Thu Dec 26, 2024, 07:18 PM
Dec 2024

I compose in-camera to this day.

Sunrises, clouds and sunsets are problematic for film (other than half-frame) because things change so quickly. Digital helps a lot in this respect.

Even for scenes that "don't move", light constantly changes. I remember reading how Ansel Adams would wait all day for the light to be just right.

In his book "Examples", he recounts how the famous photo "Moonrise, Hernandez, New Mexico" was so spontaneous that he left his light meter in the car, so as to get the photo right now,



Wikipedia:
https://en.wikipedia.org/wiki/Moonrise,_Hernandez,_New_Mexico


Adams' later accounts were more dramatic. In his autobiography, completed by his assistant and editor Mary Alinder shortly after his 1984 death, the traveling companions encountered a "fantastic scene", a church and cemetery near Hernandez, New Mexico, and pulled to the side of the road. Adams recalled that he yelled at his son Michael and at Wright to "Get this! Get that, for God's sake! We don't have much time!".[5] Desperate to capture the image in the fading light, they scrambled to set up the tripod and camera, knowing that only moments remained before the light was gone.[7]

Adams had given a similar account in his 1983 book Examples: The Making of 40 Photographs[8]

I could not find my Weston exposure meter! The situation was desperate: the low sun was trailing the edge of clouds in the west, and shadow would soon dim the white crosses ... I suddenly realized that I knew the luminance of the Moon – 250 cd/ft2. Using the Exposure Formula, I placed this value on Zone VII ... Realizing as I released the shutter that I had an unusual photograph which deserved a duplicate negative, I quickly reversed the film holder, but as I pulled the darkslide, the sunlight passed from the white crosses; I was a few seconds too late! The lone negative suddenly became precious.



He did some photos with a little box camera from Sweden.

Imogen Cunningham seems to disapprove!

==========

* PROBLEM REQUIREMENTS:
Using the text above on Ansel Adams and changing light, give brief answers to these:
1. Which kind of film is named as the exception when sunrises, clouds and sunsets are called problematic?
2. Who completed Adams' autobiography after his death?
3. What luminance of the Moon did Adams place on Zone VII?

==========

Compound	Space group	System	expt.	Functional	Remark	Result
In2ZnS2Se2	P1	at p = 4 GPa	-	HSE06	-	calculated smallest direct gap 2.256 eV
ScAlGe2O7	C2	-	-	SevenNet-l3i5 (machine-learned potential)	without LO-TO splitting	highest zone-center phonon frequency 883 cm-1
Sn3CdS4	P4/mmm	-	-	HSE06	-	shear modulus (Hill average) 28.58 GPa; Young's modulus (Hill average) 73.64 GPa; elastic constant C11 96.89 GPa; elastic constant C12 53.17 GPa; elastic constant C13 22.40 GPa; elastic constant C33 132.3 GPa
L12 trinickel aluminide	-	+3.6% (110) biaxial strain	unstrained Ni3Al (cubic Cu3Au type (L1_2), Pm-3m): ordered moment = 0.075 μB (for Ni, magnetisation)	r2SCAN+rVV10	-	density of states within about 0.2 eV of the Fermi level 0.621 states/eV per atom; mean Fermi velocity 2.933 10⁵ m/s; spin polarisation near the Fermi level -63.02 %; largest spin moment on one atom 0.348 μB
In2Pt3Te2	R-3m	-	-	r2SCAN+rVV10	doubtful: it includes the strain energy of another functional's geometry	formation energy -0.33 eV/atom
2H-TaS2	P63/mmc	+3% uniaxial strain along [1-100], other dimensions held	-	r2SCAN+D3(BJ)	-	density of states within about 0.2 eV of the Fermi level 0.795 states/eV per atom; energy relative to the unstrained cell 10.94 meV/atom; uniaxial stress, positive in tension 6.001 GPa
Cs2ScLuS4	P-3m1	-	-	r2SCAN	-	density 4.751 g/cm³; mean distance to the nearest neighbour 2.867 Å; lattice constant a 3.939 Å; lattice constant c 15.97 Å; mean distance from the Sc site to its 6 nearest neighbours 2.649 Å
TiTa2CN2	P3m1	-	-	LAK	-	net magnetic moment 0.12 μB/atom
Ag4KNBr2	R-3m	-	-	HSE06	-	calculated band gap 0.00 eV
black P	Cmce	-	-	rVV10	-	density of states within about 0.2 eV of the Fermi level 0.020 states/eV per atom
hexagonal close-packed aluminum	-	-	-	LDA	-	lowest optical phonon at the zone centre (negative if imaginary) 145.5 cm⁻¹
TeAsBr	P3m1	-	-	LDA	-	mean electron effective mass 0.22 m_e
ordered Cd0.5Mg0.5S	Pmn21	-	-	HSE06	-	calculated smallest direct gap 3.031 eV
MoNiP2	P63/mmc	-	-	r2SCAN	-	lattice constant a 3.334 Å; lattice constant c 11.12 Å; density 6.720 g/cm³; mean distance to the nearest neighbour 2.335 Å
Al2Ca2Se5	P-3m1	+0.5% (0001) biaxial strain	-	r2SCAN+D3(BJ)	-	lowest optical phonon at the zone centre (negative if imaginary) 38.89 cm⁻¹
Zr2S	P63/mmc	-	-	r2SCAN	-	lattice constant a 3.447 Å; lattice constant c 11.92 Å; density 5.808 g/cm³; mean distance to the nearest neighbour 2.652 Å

==========

* EXPECTED ANSWER:
1. Half-frame.
2. Mary Alinder, his assistant and editor.
3. 250 cd/ft2.